> **Excerpted passage**
EXHIBIT 10.2

 

 

CLASSOVER HOLDINGS INC.

LOCK-UP AGREEMENT

 

This Lock-up Agreement (this “Agreement”) is dated as of June 30, 2025 by and among Classover Holdings Inc., a Delaware corporation (the “Company”), on the one hand, and Silver Run Group, LLC (“SRG”) for itself and on behalf of its managers, members and affiliates (each a “Holder” and collectively the “Holders”), on the other hand. The Company and the Holders are collectively referred to herein as the “Parties.” Capitalized terms used and not otherwise defined herein shall have the meanings ascribed to such terms in the APA (as defined below).

 

BACKGROUND

 

WHEREAS, in connection with this Agreement, the Company entered into an Asset Purchase Agreement (the “APA”) with the Holder and its wholly owned subsidiary Deer Creek IP, LLC;

 

WHEREAS, under the terms of the APA, the Company has issued to SRG, as part of the Purchase Price, (a) 800,000 shares of Common Stock and (b) pre-funded Warrants to purchase 739,278 shares of Common Stock (such shares, Warrants and the shares underlying the Warrants being collectively referred to herein as the “Subject Shares”);

 

WHEREAS, as a condition of, and as a material inducement for, the Company to enter into and consummate the transactions contemplated by the APA, SRG has agreed to execute and deliver this Agreement.

 

NOW, THEREFORE, for and in consideration of the mutual covenants and agreements set forth herein, and other good and valuable consideration, the receipt and sufficiency of which is hereby acknowledged, the Parties, intending to be legally bound, agree as follows:

 

AGREEMENT

 

1. Lock-Up.

> **Brief**
Using the lock-up agreement above, answer these short questions.
(a) As of what date is the agreement dated?
(b) Which company is named as the wholly owned subsidiary in the first "WHEREAS" paragraph?
(c) How many shares of Common Stock can be purchased under the pre-funded Warrants?

> **Information provided**
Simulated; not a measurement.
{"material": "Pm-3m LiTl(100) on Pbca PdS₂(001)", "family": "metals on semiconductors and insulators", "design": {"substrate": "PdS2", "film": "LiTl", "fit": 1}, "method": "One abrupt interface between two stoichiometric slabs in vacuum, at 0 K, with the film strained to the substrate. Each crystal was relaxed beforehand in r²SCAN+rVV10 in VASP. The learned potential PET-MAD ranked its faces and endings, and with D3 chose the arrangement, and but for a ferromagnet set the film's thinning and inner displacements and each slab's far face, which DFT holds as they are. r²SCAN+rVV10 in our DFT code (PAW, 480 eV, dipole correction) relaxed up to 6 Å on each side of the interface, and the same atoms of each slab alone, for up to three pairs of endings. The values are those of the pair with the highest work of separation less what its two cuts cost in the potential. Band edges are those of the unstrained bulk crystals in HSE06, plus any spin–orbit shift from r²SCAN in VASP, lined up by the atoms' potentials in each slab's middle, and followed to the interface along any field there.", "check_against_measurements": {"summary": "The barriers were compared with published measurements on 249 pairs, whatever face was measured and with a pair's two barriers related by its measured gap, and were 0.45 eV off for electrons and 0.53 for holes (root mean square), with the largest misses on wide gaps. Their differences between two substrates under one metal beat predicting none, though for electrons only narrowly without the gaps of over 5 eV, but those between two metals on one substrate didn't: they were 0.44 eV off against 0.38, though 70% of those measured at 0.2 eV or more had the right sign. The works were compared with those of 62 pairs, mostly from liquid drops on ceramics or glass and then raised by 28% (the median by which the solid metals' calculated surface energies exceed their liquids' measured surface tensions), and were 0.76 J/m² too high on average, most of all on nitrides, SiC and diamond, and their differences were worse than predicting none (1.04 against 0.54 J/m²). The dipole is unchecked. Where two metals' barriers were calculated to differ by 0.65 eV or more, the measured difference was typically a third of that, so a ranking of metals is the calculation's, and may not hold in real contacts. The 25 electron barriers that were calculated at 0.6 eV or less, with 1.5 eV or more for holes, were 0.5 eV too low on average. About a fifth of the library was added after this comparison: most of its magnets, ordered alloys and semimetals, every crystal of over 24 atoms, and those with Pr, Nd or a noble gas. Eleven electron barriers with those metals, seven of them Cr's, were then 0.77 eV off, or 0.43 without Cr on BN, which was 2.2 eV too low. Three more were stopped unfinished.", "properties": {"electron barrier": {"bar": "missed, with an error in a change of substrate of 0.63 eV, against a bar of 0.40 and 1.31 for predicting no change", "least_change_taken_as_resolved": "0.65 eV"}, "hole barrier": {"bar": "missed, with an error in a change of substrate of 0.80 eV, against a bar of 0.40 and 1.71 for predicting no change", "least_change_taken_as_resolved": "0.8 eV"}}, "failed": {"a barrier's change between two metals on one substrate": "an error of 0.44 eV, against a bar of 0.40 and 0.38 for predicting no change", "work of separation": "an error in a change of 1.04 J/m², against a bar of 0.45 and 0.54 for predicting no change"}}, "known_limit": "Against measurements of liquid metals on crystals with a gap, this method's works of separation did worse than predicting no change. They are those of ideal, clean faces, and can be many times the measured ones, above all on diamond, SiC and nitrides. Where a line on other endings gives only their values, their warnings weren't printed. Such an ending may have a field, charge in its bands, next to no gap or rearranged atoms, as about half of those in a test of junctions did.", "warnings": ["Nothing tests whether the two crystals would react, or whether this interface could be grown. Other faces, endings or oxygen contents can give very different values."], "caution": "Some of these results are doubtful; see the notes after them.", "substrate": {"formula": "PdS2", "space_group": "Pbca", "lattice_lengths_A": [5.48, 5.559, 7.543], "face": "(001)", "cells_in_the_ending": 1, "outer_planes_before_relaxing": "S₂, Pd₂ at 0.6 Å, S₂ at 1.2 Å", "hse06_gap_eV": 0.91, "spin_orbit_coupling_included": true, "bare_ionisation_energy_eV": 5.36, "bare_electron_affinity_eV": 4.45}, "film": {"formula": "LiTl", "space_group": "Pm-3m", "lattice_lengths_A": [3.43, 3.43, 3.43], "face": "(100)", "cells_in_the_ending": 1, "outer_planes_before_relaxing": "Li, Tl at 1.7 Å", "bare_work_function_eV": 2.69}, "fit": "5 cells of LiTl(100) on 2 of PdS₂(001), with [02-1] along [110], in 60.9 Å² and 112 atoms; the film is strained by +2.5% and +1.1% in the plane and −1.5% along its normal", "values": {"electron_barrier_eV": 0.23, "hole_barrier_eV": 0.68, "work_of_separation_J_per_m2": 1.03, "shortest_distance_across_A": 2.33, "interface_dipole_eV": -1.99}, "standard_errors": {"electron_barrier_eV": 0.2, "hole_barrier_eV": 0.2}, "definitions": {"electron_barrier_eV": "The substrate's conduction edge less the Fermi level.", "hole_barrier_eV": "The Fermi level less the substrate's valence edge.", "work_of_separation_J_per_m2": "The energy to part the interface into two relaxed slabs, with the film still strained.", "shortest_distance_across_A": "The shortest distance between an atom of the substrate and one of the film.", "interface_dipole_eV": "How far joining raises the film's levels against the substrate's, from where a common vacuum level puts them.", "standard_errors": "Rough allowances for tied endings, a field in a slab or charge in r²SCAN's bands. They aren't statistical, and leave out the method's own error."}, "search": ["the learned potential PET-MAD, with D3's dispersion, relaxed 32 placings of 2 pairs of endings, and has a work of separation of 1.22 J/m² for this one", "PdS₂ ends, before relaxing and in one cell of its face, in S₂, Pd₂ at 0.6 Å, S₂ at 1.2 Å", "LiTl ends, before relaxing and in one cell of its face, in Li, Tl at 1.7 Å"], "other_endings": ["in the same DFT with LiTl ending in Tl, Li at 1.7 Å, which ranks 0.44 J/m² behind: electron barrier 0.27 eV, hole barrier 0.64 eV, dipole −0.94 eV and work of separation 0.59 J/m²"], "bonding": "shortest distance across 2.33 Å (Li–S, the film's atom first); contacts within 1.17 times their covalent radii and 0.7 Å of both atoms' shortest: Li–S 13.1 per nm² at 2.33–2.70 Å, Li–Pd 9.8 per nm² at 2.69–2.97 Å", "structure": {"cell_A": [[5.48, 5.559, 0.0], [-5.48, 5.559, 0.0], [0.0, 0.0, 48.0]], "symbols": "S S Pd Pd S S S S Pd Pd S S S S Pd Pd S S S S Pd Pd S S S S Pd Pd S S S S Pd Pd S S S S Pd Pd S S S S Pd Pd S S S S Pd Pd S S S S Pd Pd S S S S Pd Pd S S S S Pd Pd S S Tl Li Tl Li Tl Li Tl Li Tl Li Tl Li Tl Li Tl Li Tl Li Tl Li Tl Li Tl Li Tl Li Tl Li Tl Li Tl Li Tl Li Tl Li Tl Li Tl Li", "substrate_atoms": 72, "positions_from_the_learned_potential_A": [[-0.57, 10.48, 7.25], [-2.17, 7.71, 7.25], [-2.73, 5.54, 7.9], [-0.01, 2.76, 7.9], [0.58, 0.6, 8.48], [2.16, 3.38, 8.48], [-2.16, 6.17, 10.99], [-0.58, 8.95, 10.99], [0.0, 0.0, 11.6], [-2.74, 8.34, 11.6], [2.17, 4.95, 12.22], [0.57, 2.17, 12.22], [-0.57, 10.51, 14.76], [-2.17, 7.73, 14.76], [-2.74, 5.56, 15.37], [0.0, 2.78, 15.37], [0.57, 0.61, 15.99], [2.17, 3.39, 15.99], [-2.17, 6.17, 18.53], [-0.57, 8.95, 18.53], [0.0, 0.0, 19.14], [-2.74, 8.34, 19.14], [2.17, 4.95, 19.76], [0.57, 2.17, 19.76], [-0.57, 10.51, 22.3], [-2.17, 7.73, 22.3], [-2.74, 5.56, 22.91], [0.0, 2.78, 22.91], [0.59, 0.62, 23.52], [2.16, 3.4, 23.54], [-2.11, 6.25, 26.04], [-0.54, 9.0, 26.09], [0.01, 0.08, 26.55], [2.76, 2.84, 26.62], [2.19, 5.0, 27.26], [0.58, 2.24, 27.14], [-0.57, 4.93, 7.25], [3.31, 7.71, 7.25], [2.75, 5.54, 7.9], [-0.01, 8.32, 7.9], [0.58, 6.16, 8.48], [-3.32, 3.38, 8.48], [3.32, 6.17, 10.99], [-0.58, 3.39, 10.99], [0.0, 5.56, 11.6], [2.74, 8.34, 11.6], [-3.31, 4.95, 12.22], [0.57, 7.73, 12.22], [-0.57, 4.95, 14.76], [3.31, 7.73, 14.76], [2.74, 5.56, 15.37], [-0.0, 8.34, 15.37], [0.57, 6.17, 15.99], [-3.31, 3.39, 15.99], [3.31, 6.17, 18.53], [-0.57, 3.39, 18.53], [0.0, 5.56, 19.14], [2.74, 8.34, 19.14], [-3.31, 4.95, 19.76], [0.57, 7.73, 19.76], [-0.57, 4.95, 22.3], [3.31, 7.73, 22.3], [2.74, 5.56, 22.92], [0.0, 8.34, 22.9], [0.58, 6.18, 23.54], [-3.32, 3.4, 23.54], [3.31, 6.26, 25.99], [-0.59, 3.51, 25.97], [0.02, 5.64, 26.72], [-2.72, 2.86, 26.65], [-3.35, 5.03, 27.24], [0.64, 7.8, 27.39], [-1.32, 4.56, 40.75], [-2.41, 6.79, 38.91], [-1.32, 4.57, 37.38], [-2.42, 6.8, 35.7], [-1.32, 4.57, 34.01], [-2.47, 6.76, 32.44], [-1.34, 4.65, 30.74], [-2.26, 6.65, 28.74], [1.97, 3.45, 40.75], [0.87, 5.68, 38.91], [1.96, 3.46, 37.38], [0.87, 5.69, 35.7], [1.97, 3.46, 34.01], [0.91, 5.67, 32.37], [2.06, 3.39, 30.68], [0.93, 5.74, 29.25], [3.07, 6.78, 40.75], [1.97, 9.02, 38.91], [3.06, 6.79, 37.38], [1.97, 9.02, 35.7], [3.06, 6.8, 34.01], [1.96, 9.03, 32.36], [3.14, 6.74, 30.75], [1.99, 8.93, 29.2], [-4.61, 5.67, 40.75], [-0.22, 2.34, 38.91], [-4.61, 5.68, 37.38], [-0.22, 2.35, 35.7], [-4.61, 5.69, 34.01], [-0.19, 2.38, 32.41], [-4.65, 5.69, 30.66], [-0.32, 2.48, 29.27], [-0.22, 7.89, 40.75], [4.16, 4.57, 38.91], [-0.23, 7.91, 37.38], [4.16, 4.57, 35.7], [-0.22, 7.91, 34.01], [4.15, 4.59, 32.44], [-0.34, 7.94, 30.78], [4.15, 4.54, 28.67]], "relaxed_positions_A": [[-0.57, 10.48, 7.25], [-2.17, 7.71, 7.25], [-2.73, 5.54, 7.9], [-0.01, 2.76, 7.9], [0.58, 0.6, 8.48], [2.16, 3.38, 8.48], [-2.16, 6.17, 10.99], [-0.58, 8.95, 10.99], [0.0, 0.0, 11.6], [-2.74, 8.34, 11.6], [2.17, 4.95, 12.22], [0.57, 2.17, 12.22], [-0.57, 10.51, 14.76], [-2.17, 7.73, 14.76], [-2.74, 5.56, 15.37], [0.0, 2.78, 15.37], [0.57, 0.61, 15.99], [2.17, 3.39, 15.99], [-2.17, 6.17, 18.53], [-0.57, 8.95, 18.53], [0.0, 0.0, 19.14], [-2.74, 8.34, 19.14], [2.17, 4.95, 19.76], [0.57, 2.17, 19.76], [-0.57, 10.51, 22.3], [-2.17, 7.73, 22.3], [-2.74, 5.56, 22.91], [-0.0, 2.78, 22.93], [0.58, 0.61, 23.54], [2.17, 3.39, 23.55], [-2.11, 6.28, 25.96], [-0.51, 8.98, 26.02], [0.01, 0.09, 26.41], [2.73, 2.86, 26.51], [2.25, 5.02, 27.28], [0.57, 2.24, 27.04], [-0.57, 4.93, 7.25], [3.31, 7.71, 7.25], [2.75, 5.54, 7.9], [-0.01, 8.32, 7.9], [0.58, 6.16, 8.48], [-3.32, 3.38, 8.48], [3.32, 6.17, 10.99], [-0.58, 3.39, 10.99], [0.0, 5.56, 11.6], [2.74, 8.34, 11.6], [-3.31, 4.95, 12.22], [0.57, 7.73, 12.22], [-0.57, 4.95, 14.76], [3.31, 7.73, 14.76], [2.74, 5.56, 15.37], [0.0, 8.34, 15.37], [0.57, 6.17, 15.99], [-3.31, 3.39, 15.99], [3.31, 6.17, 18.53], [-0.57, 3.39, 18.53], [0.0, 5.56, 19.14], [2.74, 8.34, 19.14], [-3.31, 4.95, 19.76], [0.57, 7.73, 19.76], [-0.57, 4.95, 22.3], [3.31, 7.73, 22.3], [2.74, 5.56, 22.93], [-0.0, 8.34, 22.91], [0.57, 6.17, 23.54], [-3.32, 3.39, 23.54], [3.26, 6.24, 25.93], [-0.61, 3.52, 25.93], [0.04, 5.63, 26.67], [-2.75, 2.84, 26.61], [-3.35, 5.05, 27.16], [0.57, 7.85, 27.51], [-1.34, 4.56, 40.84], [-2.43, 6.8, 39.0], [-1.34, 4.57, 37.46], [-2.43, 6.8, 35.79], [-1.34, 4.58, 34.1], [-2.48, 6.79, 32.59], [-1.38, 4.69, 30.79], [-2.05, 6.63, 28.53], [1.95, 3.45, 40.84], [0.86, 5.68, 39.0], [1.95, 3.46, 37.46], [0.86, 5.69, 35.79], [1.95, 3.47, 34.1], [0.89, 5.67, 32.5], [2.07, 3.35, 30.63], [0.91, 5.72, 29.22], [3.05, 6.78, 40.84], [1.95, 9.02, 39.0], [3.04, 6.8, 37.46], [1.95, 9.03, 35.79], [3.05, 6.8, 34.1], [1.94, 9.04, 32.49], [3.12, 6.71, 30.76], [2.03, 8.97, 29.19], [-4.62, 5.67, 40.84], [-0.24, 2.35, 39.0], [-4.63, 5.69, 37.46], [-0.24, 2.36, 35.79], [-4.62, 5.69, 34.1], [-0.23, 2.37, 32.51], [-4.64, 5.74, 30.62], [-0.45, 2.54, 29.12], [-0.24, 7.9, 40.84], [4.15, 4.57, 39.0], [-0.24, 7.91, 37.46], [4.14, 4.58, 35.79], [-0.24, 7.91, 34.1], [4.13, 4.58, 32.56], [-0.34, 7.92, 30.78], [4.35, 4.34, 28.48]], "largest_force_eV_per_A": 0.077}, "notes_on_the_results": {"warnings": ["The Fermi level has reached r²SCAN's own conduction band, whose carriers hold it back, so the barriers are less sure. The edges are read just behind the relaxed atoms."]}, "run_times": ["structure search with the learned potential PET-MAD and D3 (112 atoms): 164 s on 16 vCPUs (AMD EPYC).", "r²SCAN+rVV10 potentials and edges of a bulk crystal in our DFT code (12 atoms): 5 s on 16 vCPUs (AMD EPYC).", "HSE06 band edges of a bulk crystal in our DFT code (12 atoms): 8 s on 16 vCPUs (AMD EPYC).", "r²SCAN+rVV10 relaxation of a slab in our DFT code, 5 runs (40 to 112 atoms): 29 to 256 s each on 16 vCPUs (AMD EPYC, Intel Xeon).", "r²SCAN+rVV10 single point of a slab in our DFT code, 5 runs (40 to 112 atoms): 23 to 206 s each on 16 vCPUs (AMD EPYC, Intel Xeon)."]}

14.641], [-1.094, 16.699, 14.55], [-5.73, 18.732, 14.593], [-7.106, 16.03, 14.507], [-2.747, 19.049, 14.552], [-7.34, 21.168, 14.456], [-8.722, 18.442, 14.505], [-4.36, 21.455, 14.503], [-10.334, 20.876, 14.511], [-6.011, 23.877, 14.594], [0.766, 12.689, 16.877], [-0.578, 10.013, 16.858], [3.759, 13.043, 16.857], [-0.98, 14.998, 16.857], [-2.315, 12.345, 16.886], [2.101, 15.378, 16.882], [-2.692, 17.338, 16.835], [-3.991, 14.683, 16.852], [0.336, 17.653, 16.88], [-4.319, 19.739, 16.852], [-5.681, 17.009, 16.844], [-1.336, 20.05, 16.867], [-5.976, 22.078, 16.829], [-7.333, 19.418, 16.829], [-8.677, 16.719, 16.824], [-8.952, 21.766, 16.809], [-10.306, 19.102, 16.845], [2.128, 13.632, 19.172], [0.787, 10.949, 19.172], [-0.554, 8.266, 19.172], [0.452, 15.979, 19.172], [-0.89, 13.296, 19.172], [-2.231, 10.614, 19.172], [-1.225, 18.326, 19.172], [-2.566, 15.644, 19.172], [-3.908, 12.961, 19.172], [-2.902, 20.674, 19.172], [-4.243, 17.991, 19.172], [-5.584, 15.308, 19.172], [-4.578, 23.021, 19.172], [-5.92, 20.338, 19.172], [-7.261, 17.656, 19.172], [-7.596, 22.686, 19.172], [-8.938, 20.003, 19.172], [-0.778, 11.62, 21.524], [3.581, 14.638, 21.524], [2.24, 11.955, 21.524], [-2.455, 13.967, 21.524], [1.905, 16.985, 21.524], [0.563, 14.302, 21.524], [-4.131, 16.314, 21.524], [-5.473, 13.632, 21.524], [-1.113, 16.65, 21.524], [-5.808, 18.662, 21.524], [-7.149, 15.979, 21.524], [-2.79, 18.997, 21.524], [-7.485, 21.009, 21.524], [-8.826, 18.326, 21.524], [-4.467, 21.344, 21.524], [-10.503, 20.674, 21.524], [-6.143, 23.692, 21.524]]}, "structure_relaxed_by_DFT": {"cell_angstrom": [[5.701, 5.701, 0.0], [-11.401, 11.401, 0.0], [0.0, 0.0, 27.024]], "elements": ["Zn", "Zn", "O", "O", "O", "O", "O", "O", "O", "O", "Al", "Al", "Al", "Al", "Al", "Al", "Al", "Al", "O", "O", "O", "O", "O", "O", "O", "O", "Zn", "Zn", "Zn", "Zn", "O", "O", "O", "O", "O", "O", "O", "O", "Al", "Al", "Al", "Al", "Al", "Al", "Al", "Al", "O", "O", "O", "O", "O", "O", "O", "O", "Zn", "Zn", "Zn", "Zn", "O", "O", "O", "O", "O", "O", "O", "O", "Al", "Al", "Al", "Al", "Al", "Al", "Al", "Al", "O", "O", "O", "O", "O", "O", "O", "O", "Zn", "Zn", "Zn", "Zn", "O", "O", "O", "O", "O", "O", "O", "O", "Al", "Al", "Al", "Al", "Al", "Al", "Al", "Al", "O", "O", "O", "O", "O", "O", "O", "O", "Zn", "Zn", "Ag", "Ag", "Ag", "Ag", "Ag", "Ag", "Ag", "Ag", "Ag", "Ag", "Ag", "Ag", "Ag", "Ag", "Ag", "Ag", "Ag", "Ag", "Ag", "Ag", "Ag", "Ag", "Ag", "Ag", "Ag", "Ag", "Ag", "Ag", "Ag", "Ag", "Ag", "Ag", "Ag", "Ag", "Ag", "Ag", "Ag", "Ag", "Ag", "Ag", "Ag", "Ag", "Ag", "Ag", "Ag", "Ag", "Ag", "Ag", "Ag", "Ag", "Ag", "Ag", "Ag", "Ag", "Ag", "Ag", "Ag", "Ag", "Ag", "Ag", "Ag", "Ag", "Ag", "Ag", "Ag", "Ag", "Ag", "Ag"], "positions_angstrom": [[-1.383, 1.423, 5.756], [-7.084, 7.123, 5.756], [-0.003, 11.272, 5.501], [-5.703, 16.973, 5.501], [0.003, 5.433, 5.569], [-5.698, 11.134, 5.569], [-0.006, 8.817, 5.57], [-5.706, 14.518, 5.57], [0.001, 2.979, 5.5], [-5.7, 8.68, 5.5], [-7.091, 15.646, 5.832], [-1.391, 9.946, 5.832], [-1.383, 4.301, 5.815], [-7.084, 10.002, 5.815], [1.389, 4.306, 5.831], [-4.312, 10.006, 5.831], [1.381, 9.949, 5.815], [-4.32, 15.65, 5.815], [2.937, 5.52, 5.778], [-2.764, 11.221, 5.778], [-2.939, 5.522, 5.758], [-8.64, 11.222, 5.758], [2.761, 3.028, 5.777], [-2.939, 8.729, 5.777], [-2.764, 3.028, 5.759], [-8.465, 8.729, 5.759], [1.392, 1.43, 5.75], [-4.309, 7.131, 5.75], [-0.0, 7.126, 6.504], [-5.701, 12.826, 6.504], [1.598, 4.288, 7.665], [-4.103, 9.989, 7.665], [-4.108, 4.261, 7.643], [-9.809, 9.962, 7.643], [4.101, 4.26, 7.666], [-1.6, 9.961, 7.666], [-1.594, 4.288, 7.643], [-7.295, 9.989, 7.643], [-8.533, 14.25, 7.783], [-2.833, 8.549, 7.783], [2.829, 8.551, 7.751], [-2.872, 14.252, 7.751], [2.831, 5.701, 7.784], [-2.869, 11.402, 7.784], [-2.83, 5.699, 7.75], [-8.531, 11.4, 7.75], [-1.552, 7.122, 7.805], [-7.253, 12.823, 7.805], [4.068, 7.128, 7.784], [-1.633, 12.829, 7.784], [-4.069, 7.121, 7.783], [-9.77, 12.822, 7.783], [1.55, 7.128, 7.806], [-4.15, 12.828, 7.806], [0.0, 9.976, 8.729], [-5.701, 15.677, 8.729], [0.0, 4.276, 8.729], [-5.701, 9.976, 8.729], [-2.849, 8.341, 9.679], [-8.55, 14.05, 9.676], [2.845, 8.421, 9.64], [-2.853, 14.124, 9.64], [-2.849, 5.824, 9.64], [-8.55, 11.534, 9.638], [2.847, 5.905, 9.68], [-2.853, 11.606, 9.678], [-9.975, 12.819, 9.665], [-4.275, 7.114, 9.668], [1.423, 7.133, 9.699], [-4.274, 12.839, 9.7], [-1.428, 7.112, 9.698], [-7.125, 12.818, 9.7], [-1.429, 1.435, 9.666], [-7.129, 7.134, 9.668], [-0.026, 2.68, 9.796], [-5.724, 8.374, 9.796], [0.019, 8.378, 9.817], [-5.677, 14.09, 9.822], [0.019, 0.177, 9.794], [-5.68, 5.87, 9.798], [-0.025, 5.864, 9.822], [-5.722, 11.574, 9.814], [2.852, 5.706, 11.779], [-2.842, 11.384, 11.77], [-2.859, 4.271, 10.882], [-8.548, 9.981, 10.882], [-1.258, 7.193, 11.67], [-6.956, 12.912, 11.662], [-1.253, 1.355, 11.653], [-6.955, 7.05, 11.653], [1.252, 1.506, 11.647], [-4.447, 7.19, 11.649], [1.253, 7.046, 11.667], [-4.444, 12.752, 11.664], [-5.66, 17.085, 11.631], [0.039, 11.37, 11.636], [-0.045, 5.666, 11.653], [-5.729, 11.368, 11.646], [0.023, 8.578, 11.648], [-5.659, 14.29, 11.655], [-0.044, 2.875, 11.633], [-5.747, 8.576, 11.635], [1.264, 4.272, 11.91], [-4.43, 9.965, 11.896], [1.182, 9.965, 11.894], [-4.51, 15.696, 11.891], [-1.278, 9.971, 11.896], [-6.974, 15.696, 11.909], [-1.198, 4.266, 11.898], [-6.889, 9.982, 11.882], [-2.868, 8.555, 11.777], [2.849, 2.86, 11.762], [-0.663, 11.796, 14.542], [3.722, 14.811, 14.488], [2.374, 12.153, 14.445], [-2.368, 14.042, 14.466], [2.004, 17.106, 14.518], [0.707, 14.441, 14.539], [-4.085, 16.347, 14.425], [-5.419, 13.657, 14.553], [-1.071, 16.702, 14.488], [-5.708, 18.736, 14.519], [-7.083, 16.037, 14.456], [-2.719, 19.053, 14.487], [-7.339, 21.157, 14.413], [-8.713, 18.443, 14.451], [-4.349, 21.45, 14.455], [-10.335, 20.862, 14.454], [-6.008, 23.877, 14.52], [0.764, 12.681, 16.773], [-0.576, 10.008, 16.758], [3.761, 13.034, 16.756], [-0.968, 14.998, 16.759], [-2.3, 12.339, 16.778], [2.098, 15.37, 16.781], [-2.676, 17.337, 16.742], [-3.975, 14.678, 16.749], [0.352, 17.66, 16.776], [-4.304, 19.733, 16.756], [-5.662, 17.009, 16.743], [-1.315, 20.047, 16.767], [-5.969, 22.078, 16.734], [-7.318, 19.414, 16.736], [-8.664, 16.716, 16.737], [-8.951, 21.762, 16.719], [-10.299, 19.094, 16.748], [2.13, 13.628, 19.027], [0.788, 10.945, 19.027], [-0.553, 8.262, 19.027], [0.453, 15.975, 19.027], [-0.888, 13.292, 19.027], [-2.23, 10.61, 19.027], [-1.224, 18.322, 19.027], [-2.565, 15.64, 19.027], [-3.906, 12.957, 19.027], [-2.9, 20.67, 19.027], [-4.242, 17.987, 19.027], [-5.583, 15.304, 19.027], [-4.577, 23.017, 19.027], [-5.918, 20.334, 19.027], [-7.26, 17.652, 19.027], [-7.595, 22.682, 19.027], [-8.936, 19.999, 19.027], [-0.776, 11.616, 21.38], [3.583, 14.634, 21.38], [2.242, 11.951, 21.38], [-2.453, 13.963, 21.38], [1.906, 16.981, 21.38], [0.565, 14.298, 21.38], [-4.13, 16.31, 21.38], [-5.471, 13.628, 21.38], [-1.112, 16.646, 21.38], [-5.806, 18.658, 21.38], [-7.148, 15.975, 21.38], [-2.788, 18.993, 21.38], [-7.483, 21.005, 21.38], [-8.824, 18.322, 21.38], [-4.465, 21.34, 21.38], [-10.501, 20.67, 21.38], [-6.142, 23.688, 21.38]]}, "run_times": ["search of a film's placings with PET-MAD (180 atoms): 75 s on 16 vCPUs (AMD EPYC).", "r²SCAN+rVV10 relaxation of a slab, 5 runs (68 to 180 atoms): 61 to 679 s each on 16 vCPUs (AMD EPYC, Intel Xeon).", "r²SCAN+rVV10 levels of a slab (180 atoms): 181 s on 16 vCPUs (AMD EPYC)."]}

> **Completed task**
(a) The agreement is dated as of June 30, 2025.
(b) The wholly owned subsidiary is Deer Creek IP, LLC.
(c) The pre-funded Warrants are to purchase 739,278 shares of Common Stock.